### What to work on
According to the text on corporate tax reform, up to what amount would salary and bonus costs count when the U.S.-employment-cost-to-revenue ratio is computed?

Lawmakers on both sides of the aisle, along with the Trump administration, decry the current state of the corporate tax system. Yet, none of the current proposals address the major problems facing Americans today — offshoring, mechanization and the resulting rise in unemployment. We offer a plan that addresses these critical issues and could achieve widespread bipartisan support.
The current corporate tax code is counterproductive. Designed in the early 20th Century, corporate taxes initially addressed the gross inequities during the age of the robber barons. It was an afterthought that this new tax would provide substantial revenues, though after World War I, the federal government was hooked.
{mosads}It was yet another afterthought that corporate taxation significantly impacts the structure of the economy. Our present system encourages both offshoring and automation by taxing corporate profits irrespective of how and where they are earned. These problems hurt Americans and cost the government hundreds of billions of dollars.
It is time to use the corporate tax to strengthen the American economy and society.
Our proposal ties the tax rate to companies’ employment of American workers. We recommend a 25-percent, top-tier rate (a globally competitive rate) that can decrease to as low as 5 percent, depending on each individual corporate tax payer’s job creation performance.
Each firm would compute the following ratio — U.S. employment costs (i.e wages and benefits to American employees) divided by revenues (i.e profits from sales at home and abroad).
Here are the details:
For each decile above the median U.S.-employment-costs-to-revenues ratio, the tax rate would decrease by four percentage points. Firms that are between the 40-50 percent decile would pay taxes at a rate of 21 percent. Firms in the top decile would pay just 5 percent.
By the end of December, the IRS would announce the prospective ratios based on previous corporate returns filed by Sep. 15. Any tax saved by the decrease in rate below 25 percent would need to be paid out in dividends (payments to shareholders) within three tax years, if not reinvested in the business.
If these dividends are sent to a tax-exempt entity, they would be subject to the Unrelated Business Taxable Income (UBTI) at a 25 percent rate. Our plan joins the House and Trump plans to close loopholes to allow for lower tax rates without decreasing federal revenues. It mandates that the U.S. use a territorial definition of taxable income.
Three additional specifications to consider:
First, this system should be resistant to loopholes because personal income tax withholding captures employee costs (through records of salaries and benefits separately reported to the IRS). Second, this system accommodates out-sourcing, as vendors would report their own U.S.-employee-cost-to-revenue ratios.
Lastly, this system would provide an incentive against rising U.S. income inequality by computing the U.S.-employment-cost-to-revenue ratio only for salary and bonus costs up to $250,000, indexed for inflation.

### Given records

| crystal | space group | case | observed | method | calculated band gap [eV] |
|---|---|---|---|---|---|
| Mg₃HfPd₄ | P4/mmm, tetragonal | - | - | PBEsol | 0.00 |
| Zr₂As | I4/mmm, tetragonal | at 8 GPa | - | HSE06 | 0.00 |
| ZrSnTi₂Te₈ | C2/m, monoclinic | - | - | HSE06+D3(BJ) | 0.00 |
| Ga₃BP₄ | R3m, rhombohedral | - | - | evGW@r²SCAN | 1.79 |
| tetradymite (Bi2Te2S) | R-3m | - | band gap = 0.22 eV (polycrystal, from the Seebeck coefficient against temperature) | rVV10 | 0.15 |
| Pt3Au2 | R-3m | - | - | HSE06 | 0.00 |
| Mg₂Y₂AgAu₃ | I4mm, tetragonal | - | - | vdW-DF | 0.00 |
| Li2MgHgBi2 | P-4m2 | - | - | LC-ωPBE | 3.07 |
Within r2SCAN, orthorhombic P1 Pd3(031) [Pnma] is found to have a work function φ of 4.9 eV.
Within r2SCAN+rVV10, cubic Ta1 W3(211) [Fm-3m] is found to have a work function φ of 4.3 eV.
orthorhombic Cu2 Pd1 Ti1(001) [Pmmn] was studied in r2SCAN, where its work function φ equals 4.6 eV.
The (112) surface of MgPt5Si [P4/mmm] was studied in r2SCAN, where its work function φ equals 5.1 eV.
The (310) surface of Mo3Ni2N [P4132] (no spin) was studied in r2SCAN, where its work function φ equals 4.5 eV.
Within r2SCAN, monoclinic Co3 Ni2 O8(10-1) [C2/m] is found to have a work function φ of 7.0 eV.
orthorhombic Al1 Fe2 Pt3(132) [Cmmm] was studied in r2SCAN, where its work function φ equals 4.9 eV.
The (101) surface of DyRh2P2 [P4/nmm] was studied in r2SCAN, where its work function φ equals 3.3 eV.
trigonal Al1 La1 Si2(10-12) [P-3m1] was studied in r2SCAN, where its work function φ equals 3.5 eV.
Within r2SCAN+rVV10, monoclinic Hf4 O1(11-1) [P2/m] is found to have a work function φ of 3.9 eV.
Within r2SCAN, the (20-25) surface of Y2NiIr3 [R-3m] (no spin) is found to have a work function φ of 3.5 eV.
Within r2SCAN, rhombohedral Cu1 La2 Rh3(21-31) [R-3m] is found to have a work function φ of 3.1 eV.
Within r2SCAN, tetragonal Si1 Ti3(130) [P4_2/n] is found to have a work function φ of 3.9 eV.
Within r2SCAN, hexagonal Ag5 Sr1(30-31) [P6/mmm] is found to have a work function φ of 3.5 eV.
orthorhombic Ge1 Pd1 Ti1(210) [Pnma] was studied in r2SCAN, where its work function φ equals 4.6 eV.
The (011) surface of Ca3Ni2Al9 [Immm] (no spin) was studied in r2SCAN+rVV10, where its work function φ equals 4.0 eV.
tetragonal Eu1 Sn2 Zn2(100) [P4/nmm] was studied in r2SCAN+rVV10, where its work function φ equals 3.9 eV.
rhombohedral Ba1 Cu4 P2(10-17) [R-3m] was studied in r2SCAN, where its work function φ equals 3.5 eV.
The (112) surface of TaMoB [P4/mbm] was studied in r2SCAN, where its work function φ equals 3.6 eV.
cubic Fe1 Sb1 Zr1(100) [F-43m] was studied in r2SCAN, where its work function φ equals 3.3 eV.
Within r2SCAN, the (100) surface of LaCu2Sn2 [P4/nmm] is found to have a work function φ of 4.0 eV.
tetragonal Ge1 H1 La1 Ni1(103) [P4/nmm] (NSP calculation) was studied in r2SCAN, where its work function φ equals 3.4 eV.
hexagonal Al3 Hf4(10-11) [P6/mmm] was studied in r2SCAN, where its work function φ equals 3.9 eV.
The (01-18) surface of Zr4C3N [R-3m] was studied in r2SCAN+rVV10, where its work function φ equals 3.4 eV.
Within r2SCAN+rVV10, tetragonal Ge2 Hf1 Zr2(100) [P4/mbm] is found to have a work function φ of 3.8 eV.
Within r2SCAN, tetragonal Si2 Ti3(310) [P4/mbm] is found to have a work function φ of 4.1 eV.
Within r2SCAN+rVV10, the (001) surface of AuSn5Se4 [I4/mmm] is found to have a work function φ of 4.1 eV.
Within r2SCAN, tetragonal Al1 Sb3 Ti2(112) [P-4m2] is found to have a work function φ of 4.4 eV.
monoclinic B2 Ni5(311) [C2/c] (NSP calculation) was studied in RPBE, where its work function φ equals 4.8 eV.
tetragonal Ge1 Ti2(112) [I4/mcm] was studied in r2SCAN, where its work function φ equals 3.8 eV.
The (10-11) surface of NaCo2Al9 [P6/mmm] (no spin) was studied in r2SCAN, where its work function φ equals 3.8 eV.
hexagonal Re1 Ru3(20-21) [P6_3/mmc] was studied in r2SCAN, where its work function φ equals 4.9 eV.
First-principles data

| compound | space group | functional | result |
|---|---|---|---|
| ScCo2Al | Fm-3m | r²SCAN | density 6.08 g/cm^3; formation energy with respect to competing phases -1 meV atom⁻¹; cohesive energy 4.68 eV per atom; total density of states (TDOS) at EF 0.09 per eV per atom |
| KNa2VO4 | I-42m | r²SCAN | density 2.78 g/cm^3; cohesive energy 4.74 eV per atom |
| CaOsO3 | Pnma | r²SCAN | density 8.05 g/cm^3; formation energy with respect to competing phases 83 meV atom⁻¹; cohesive energy 5.71 eV per atom; total density of states (TDOS) at EF 0.30 per eV per atom |
| RbInSe2 | I4/mcm | r²SCAN | density 4.81 g/cm^3; formation energy with respect to competing phases 18 meV atom⁻¹; cohesive energy 3.16 eV per atom |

We ran transition-state theory on PBEsol with r²SCAN+rVV10's prefactor on Cu_1 on W(110) (remark: the same calculation in r2SCAN+rVV10 missed its lab check on barriers) and found that its adatom hop rate per path along the easy diffusion direction at 25 °C is 2.3e+06 s⁻¹, its adatom hop rate per path along the easy diffusion direction at 100 °C is 3e+07 s⁻¹, its adatom hop rate per path along the easy diffusion direction at 250 °C is 5.5e+08 s⁻¹ and its adatom hop rate per path along the easy diffusion direction at 400 °C is 2.8e+09 s⁻¹.
When a single Ru adatom on the Cu(100) surface whose outermost layer is one-quarter Al is calculated with transition-state theory on RPBE with r²SCAN+rVV10's prefactor (remark: not checked against measurements; a lower route may have been missed; the added element's arrangement is assumed), the adatom hop rate per path along the easy diffusion direction at 25 °C is 0.00023 s⁻¹, the adatom hop rate per path along the easy diffusion direction at 100 °C is 0.41 s⁻¹, the adatom hop rate per path along the easy diffusion direction at 250 °C is 2100 s⁻¹ and the adatom hop rate per path along the easy diffusion direction at 400 °C is 230000 s⁻¹.
We ran transition-state theory on PBEsol with r²SCAN+rVV10's prefactor on an individual copper atom adsorbed on Ru(0001) with 1/4 ML of copper embedded in the first atomic layer (remark: not checked against measurements; the added element's arrangement is assumed) and found that its adatom hop rate per path along the easy diffusion direction at 25 °C is 2.7e+08 s⁻¹, its adatom hop rate per path along the easy diffusion direction at 100 °C is 1.6e+09 s⁻¹, its adatom hop rate per path along the easy diffusion direction at 250 °C is 1.2e+10 s⁻¹ and its adatom hop rate per path along the easy diffusion direction at 400 °C is 3.8e+10 s⁻¹.
We ran transition-state theory on r²SCAN+rVV10 with RPBE's prefactor on a single Cu adatom on fcc Co(111) (remark: this method missed its lab check on barriers; only a scale, as the barrier is under 3 kT) and found that its adatom hop rate per path along the easy diffusion direction at 25 °C is 1.7e+11 s⁻¹, its adatom hop rate per path along the easy diffusion direction at 100 °C is 2.7e+11 s⁻¹, its adatom hop rate per path along the easy diffusion direction at 250 °C is 4.6e+11 s⁻¹ and its adatom hop rate per path along the easy diffusion direction at 400 °C is 6.1e+11 s⁻¹.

First-principles data

Compound & Case & Theory & Remark & Molecular adsorption energy (negative if bound) [eV] \\
\hline
amorphous SiO2 with 4.1 OH per nm² & bis(ethylbenzene)molybdenum adsorbed on a full inhibitor layer of trimethoxy(propyl)silane (bound by Si(nPr)(OMe)3 + H* → SiC5H13O2* + CH4O; 2.8 per nm²), less one molecule per cell,, 1.45 nm² cell & optB88-vdW//r²SCAN+rVV10 & not checked against measurements; one patch of a glass that a learned potential made; the slab has a lower form & -1.21 \\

Calculated properties

* Pt3Ho5 (P63/mcm, No. 193): r2SCAN meta-GGA formation enthalpy -1.1 eV atom⁻¹
* In2AsP (Pna21, No. 33): r2SCAN meta-GGA formation enthalpy -0.4 eV atom⁻¹
* Ti8Hg4Mg8O11 (R-3m, No. 166): r2SCAN meta-GGA formation enthalpy -2.1 eV atom⁻¹
* IrNiGe2 (P21/m, No. 11): r2SCAN+rVV10 formation enthalpy -0.3 eV atom⁻¹
* GaN (P6cc, No. 184): HSE06 hybrid DFT formation enthalpy -0.4 eV atom⁻¹ [experiment: GaN (P63mc): formation enthalpy = -130 kJ/mol (a quantity whose measured values have been debated)]
* ZnNi12O16H10F4 (Cm, No. 8): r2SCAN+U formation enthalpy -1.4 eV atom⁻¹
* LiVO4H2 (P21, No. 4): r2SCAN+rVV10 formation enthalpy -1.9 eV atom⁻¹
* Ga12SbAs2P9 (P31m, No. 157): r2SCAN+rVV10 formation enthalpy -0.4 eV atom⁻¹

### Reply to the exercise
Up to $250,000, indexed for inflation.